» EXCERPT:
===
A tropical thunderstorm of the most violent kind occurred yesterday, when I was quite alone in the Stadthaus. The rain fell in sheets, deluges, streams, and the lightning flashed perfectly blue through a "darkness which could be felt." There is a sort of grandeur about this old Dutch Stadthaus, with its tale of two centuries. Its smooth lawns, sloping steeply to the sea, are now brilliant with the gaudy parrot-like blossoms of the "flame of the forest," the gorgeous Poinciana regia, with which they are studded. Malacca is such a rest after the crowds of Japan and the noisy hurry of China! Its endless afternoon remains unbroken except by the dreamy, colored, slow-moving Malay life which passes below the hill. There is never any hurry or noise.

So had I written without prescience! The night of the awful silence which succeeded the thunderstorm was also the eve of the Chinese New Year, and Captain Shaw gave permission for "fireworks" from 7 P.M. till midnight. The term "fireworks" received a most liberal construction. The noise was something awful, and as it came into the lonely Stadthaus, and red, blue, crimson, and greenish-yellow glares at short intervals lighted up the picturesque Malacca steam and its blue and yellow houses, with their steep red-tiled roofs and balconies and quaint projections, and the streets were traced in fire and smoke, while crackers, squibs, and rockets went off in hundreds, and cannon, petards, and gingalls were fired incessantly, and gongs, drums, and tom-toms were beaten, the sights, and the ceaseless, tremendous, universal din made a rehearsal of the final assault on a city in old days. At 1 A.M., every house being decorated and illuminated, the Chinese men began to make their New Year's calls, and at six the din began again. After breakfast the Governor drove out in state to visit the leading Chinese merchants, with whom he is on terms of the most cordial amity, and at each house was offered two dishes of cakes, twelve dishes of candied and preserved fruits, mandarin tea (the price of this luxury is from 25s. to 45s. a pound), and champagne from the finest Rhenish vineyards! At eleven all the Chinese children came forth in carriages shaped like boats, turned up at both ends, painted red and yellow, and with white-fringed canopies over them. These were drawn by servants, and in the case of the wealthy, a train of servants accompanied each carriage. It was a sight worthy of a fabled age. The wealth of the East in all its gorgeousness was poured out upon these dignified and solemn infants, who wore coronals of gold and diamonds, stuffs of cloth of gold brocade, and satin sewn with pearls, and whose cloth-of-gold shoes flashed with diamonds!
===
» WORK ORDER:
Using the account of the Stadthaus and the Chinese New Year in Malacca, reply to each of these.
(a) What color did the lightning flash during the thunderstorm?
(b) Between what hours did Captain Shaw permit "fireworks"?
(c) How many dishes of candied and preserved fruits was the Governor offered at each house?
===
When a 2D sheet of monoclinic Ga₃SeS₂ [No. 8] (2-layer stack) is calculated with r2SCAN+D3(BJ), the computed Eg is 2.26 eV.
compound	symmetry	method	lowest optical phonon at the zone centre (negative if imaginary) [cm⁻¹]
RuPt2Te6	C2/m	PET-OMAD-S (machine-learned potential)	48.16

First-principles data

PBE run on GeSi2O6 in C222, uniaxial strain ε = -2% along [001] (remark: doubtful) finished: distance from germanium to the closest atom in its first coordination shell = 1.758 Å, distance from germanium to the furthest atom in its first coordination sphere = 1.758 Å
r2SCAN run on MnSe in R-3m finished: me* = 0.89 m₀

Calculations on tetragonal InHCl (I4/mmm, tetragonal) with HSE yield a theoretical density of 2.727 g/cm3 and a largest Cl–ligand distance in the first coordination shell of 3.201 Å.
{"formula": "zinc-blende boron nitride", "case": "nitrogen-site carbon (C_N), charge 0, spin 1/2, about C3v symmetry, nucleus: N with 4 B at 1.56 to 1.59 Å, 2.5 Å from the atom with the most spin, mean of 3 alike", "xc": "PBEsol on HSE06 geometries", "isotropic ¹⁴N hyperfine coupling a [MHz]": 4.42, "axial ¹⁴N hyperfine coupling b (A∥ = a + 2b) [MHz]": 3.02, "quadrupole coupling eQVzz/h of ¹⁴N [MHz]": 0.27, "net spin on the atom (in its Voronoi cell) [electrons]": 0.049}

Computed values

- monoclinic ordered Zr₀.₅Ti₀.₅Zn₅ [C2/m, no. 12]: r²SCAN+D3(BJ)-ATM calculated band gap 0.00 eV
- trigonal ordered Cd₀.₂₅Zn₀.₇₅Se₀.₇₅Te₀.₂₅ [P3m1, no. 156]: HSE06 calculated band gap 0.72 eV
- monoclinic Cu₂TiSe₃ [C2/m, no. 12]: HSE06 calculated band gap 0.89 eV
- 27R-carborundum [R3m, no. 160], uniaxial strain ∥ [0001]: -2%: EV93 calculated band gap 2.09 eV [measured: unstrained SiC (2H, P63mc): band gap = 3.33 eV (indirect)]
- Sc3InGaN5 [Imm2]: TASK calculated band gap 2.02 eV
- hexagonal Ta₄Ru₃ [P6/mmm, no. 191]: HSE06 calculated band gap 0.00 eV
- monoclinic Si₅C [Cm, no. 8]: HSE06 calculated band gap 0.00 eV
- rhombohedral GeBiTe₃ [R-3, no. 148], in the GeSbTe₃ lattice: HSE12s calculated band gap 0.47 eV
- tetragonal MgAu₂S₄ [I4₁/a, no. 88]: r²SCAN50 calculated band gap 3.50 eV
- tetragonal ZrHfZn [I4mm, no. 107]: HSE06 calculated band gap 0.00 eV
- trigonal NaLiSnF₆ [P312, no. 149]: DD-r²SCANH calculated band gap 11.80 eV
- orthorhombic Ca₂GaGe [Amm2, no. 38]: r2SCAN calculated band gap 0.00 eV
Simulation summary

amorphous InGaZnO<sub>4</sub> generated with a cooling rate of 3 K/ps, Ga atom (neighbours O at 1.78, 1.81, 1.86 and 2.00 Å; nearest metal Ga at 2.76 Å; 3.74 Å from the defect) at an O vacancy (charge +2; the missing O was bonded to 2 In, 1 Ga and 1 Zn; nearest metals Zn at 2.0 Å, In at 2.4 Å, Ga at 2.6 Å, In at 2.8 Å and Zn at 3.2 Å)
functional: LAK ΔSCF on r²SCAN geometries
remark: not checked against measurements; a learned potential made the glass; without the cell's charged background, about 0.2 eV higher per unit of positive charge
core-level Ga 2p binding-energy shift (relative to its element's mean in the defect-free film): 0.37 eV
DFT results

Compound  Symmetry  System  Functional  Result
hcp Hf  P63/mmc  (0001) surface, 15.0 Å film  DFT (r2SCAN)  average distance from each atom to its closest neighbor 3.018 Å; slab thickness between the outermost nuclei 12.37 Å; minimum atomic pair distance r_min 2.993 Å
Cu2PtFe(110) slab  P4mm, no. 99  9.5 Å slab  DFT-PBEsol  average distance from each atom to its closest neighbor 2.478 Å; slab thickness between the outermost nuclei 7.615 Å; minimum atomic pair distance r_min 2.410 Å
TiPd4  I4/m  (001) surface, 7.7 Å film  DFT (r2SCAN)  average distance from each atom to its closest neighbor 2.621 Å; slab thickness between the outermost nuclei 5.750 Å; minimum atomic pair distance r_min 2.543 Å
Fe2La3B2N3(100) slab  I4/mmm, no. 139  3.6 Å slab  DFT (r2SCAN)  average distance from each atom to its closest neighbor 1.911 Å; slab thickness between the outermost nuclei 2.417 Å; minimum atomic pair distance r_min 1.403 Å
Mg3Y3PtPd2  P-62m  (10-10) surface, 6.3 Å film  DFT (r2SCAN)  average distance from each atom to its closest neighbor 2.783 Å; slab thickness between the outermost nuclei 4.840 Å; minimum atomic pair distance r_min 2.688 Å
GaCd2AgO4(100) slab  I-42m, no. 121  12.8 Å slab  DFT (r2SCAN)  average distance from each atom to its closest neighbor 1.972 Å; slab thickness between the outermost nuclei 12.33 Å; minimum atomic pair distance r_min 1.801 Å
PdCu2Sn2  P-6m2  (11-20) surface, 4.4 Å film  DFT (r2SCAN)  average distance from each atom to its closest neighbor 2.649 Å; slab thickness between the outermost nuclei 2.555 Å; minimum atomic pair distance r_min 2.633 Å
YCuAs2  I4/mmm  (100) surface, 9.6 Å film  DFT (r2SCAN)  average distance from each atom to its closest neighbor 2.592 Å; slab thickness between the outermost nuclei 8.218 Å; minimum atomic pair distance r_min 2.303 Å
Zr2Sn  -  (100) film, about 8 Å thick, with Ge for the outermost Sn  DFT-PBEsol  average distance from each atom to its closest neighbor 2.773 Å; separation of the outermost nuclei along the surface normal 6.173 Å; dNN between a substituted site and the rest of the film 2.721 Å
Pd4Fe(110) slab  I4/m, no. 87  8.6 Å slab  DFT-PBEsol  average distance from each atom to its closest neighbor 2.626 Å; slab thickness between the outermost nuclei 7.446 Å; minimum atomic pair distance r_min 2.603 Å
Ni3Pt3Co(11-20) slab  R3m, no. 160  4.0 Å slab  DFT-PBEsol  average distance from each atom to its closest neighbor 2.405 Å; slab thickness between the outermost nuclei 2.681 Å; minimum atomic pair distance r_min 2.210 Å
BaTiS4  C2/c  (001) surface, 5.6 Å film  hybrid DFT (HSE06)  average distance from each atom to its closest neighbor 2.300 Å; slab thickness between the outermost nuclei 4.604 Å; minimum atomic pair distance r_min 2.080 Å
AgPd2Ti2(100) slab  P4/mbm, no. 127  3.7 Å slab  DFT (r2SCAN)  average distance from each atom to its closest neighbor 2.629 Å; slab thickness between the outermost nuclei 3.199 Å; minimum atomic pair distance r_min 2.583 Å
MoGe2  P6222  (11-20) surface, 8.8 Å film  DFT (r2SCAN)  average distance from each atom to its closest neighbor 2.595 Å; slab thickness between the outermost nuclei 7.381 Å; minimum atomic pair distance r_min 2.569 Å
V2NiSi2  C2/m  (001) surface, 7.6 Å film  DFT (r2SCAN)  average distance from each atom to its closest neighbor 2.315 Å; slab thickness between the outermost nuclei 6.261 Å; minimum atomic pair distance r_min 2.170 Å
Ruddlesden-Popper barium orthostannate(100) slab  I4/mmm, no. 139  10.4 Å slab  hybrid DFT (HSE06)  average distance from each atom to its closest neighbor 2.223 Å; slab thickness between the outermost nuclei 8.420 Å; minimum atomic pair distance r_min 2.035 Å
First-principles data

PBE0 predicts that δ-MoN (P6_3mc, No. 186) has a Mo spin moment of 0.00 μB. B3LYP predicts that CoTiO3 (R-3) (remark: the highest of several in any direction) has a longitudinal-optical (LO) phonon frequency at the Brillouin zone center of 756 1/cm. DFT-PBEsol predicts that Ni4B3 (Pnma, No. 62) has a lattice parameter a of 11.802 Å, a unit-cell edge length b of 2.981 Å and a c-axis length of 6.489 Å. When it is measured, a = 11.954, b = 2.982, c = 6.568 Å (diffraction, on the paper's own axes). vdW-DF-cx predicts that Hg3Se2Br2 (C2/m, No. 12) has a lattice parameter a of 17.409 Å, a unit-cell edge length b of 9.247 Å, a c-axis length of 9.978 Å and a ∠(a, c) of 90.64 degrees. In experiments on it, a = 17.529, b = 9.408, c = 9.775 Å (on the paper's own axes). r2SCAN0 gives zircon-type YPO4 (r2SCAN-optimized structure) a theoretical energy band gap of 9.03 eV. When it is measured, the band gap is 8.1 eV. r2SCAN0 predicts that calcite-type FeBO3 has a mean atomic volume of 8.8 Å³/atom. Measurements on FeBO3 (R-3c) find a volume of 8.95 Å³/atom (diffraction). DFT (r2SCAN) predicts that KVO3 (Pbcm) has a static dielectric constant κ of 12.4. When it is measured, the static permittivity is 9.5 (single crystal, along Z). r2SCAN+D4 predicts that zinc-blende CuBr has a lattice parameter a of 5.627 Å. When it is measured, a = 5.68 Å (cubic). hybrid DFT (HSE06) gives RbSc(SeO3)2 (P6_3mc, No. 186) a mean atomic volume of 17.3 Å³/atom. Experiment gives it a volume of 16.57 Å³/atom (298 K, diffraction). r2SCAN+rVV10 gives Nd2Zr2O7 (Fd-3m, No. 227) a mean atomic volume of 13.8 Å³/atom. Measurements on it find a volume of 13.86 Å³/atom (diffraction). HSEsol gives hexagonal YSi2 a formation energy from the elements of -0.58 eV/atom. RPBE predicts that antifluorite Mg2Sn has a theoretical energy band gap of 0.00 eV. When it is measured, the band gap is 0.36 eV (antifluorite, 0 K).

DFT results

amorphous InGaZnO4 of low density (5.53 g/cm³), O atom (of a hydroxyl; neighbours Ga at 1.89 Å (which has 4 O), In at 2.16 Å (6 O); H at 1.010 Å; 1.01 Å from the defect) at interstitial H (charge -1; as a hydroxyl; nearest metals Ga at 2.3 Å, Zn at 2.6 Å, In at 2.8 Å, In at 2.8 Å and Zn at 2.9 Å) by r²SCAN (remark: such values missed their lab check; a learned potential made the glass; it may ionize in a larger cell; metals trap two of the electrons, and in HSE06 such forms are almost never as stable as charge +1; includes a lasting rearrangement of the glass) -> ¹⁷O C_Q 6.06 MHz, asymmetry parameter of the nuclear quadrupole interaction 0.40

According to HSE06+SOC, IrP$_2$ (space group P2$_1$/c) has a undoped Seebeck coefficient (best conducting, 600 K) of 693 μV/K, a undoped Seebeck coefficient (best conducting, 900 K) of 449 μV/K, a undoped Seebeck coefficient (second, 600 K) of 676 μV/K, a undoped Seebeck coefficient (second, 900 K) of 494 μV/K, a undoped Seebeck coefficient (third, 600 K) of -368 μV/K and a undoped Seebeck coefficient (third, 900 K) of -60 μV/K.

According to DFT-HSE06, Bi$_2$Li$_3$Tb (space group P$\bar{3}$m1) has a undoped Seebeck coefficient (a, 300 K) of -176 μV/K, a undoped Seebeck coefficient (a, 600 K) of -153 μV/K, a undoped Seebeck coefficient (a, 900 K) of -136 μV/K, a undoped Seebeck coefficient (c, 300 K) of 138 μV/K, a undoped Seebeck coefficient (c, 600 K) of 123 μV/K and a undoped Seebeck coefficient (c, 900 K) of 116 μV/K.

At the HSE06+SOC level, O$_2$ScTeY (space group P2$_1$/m) shows a undoped Seebeck coefficient (best conducting, 900 K) of 747 μV/K, a undoped Seebeck coefficient (second, 900 K) of -576 μV/K and a undoped Seebeck coefficient (third, 900 K) of -871 μV/K.

According to r2SCAN+SOC, AgSe$_2$Y (space group P$\bar{4}$2$_1$m) has a undoped Seebeck coefficient (900 K) of -121 μV/K.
===
» EXERCISE ANSWER:
(a) The lightning flashed perfectly blue.
(b) He permitted them from 7 P.M. till midnight.
(c) He was offered twelve dishes of candied and preserved fruits at each house.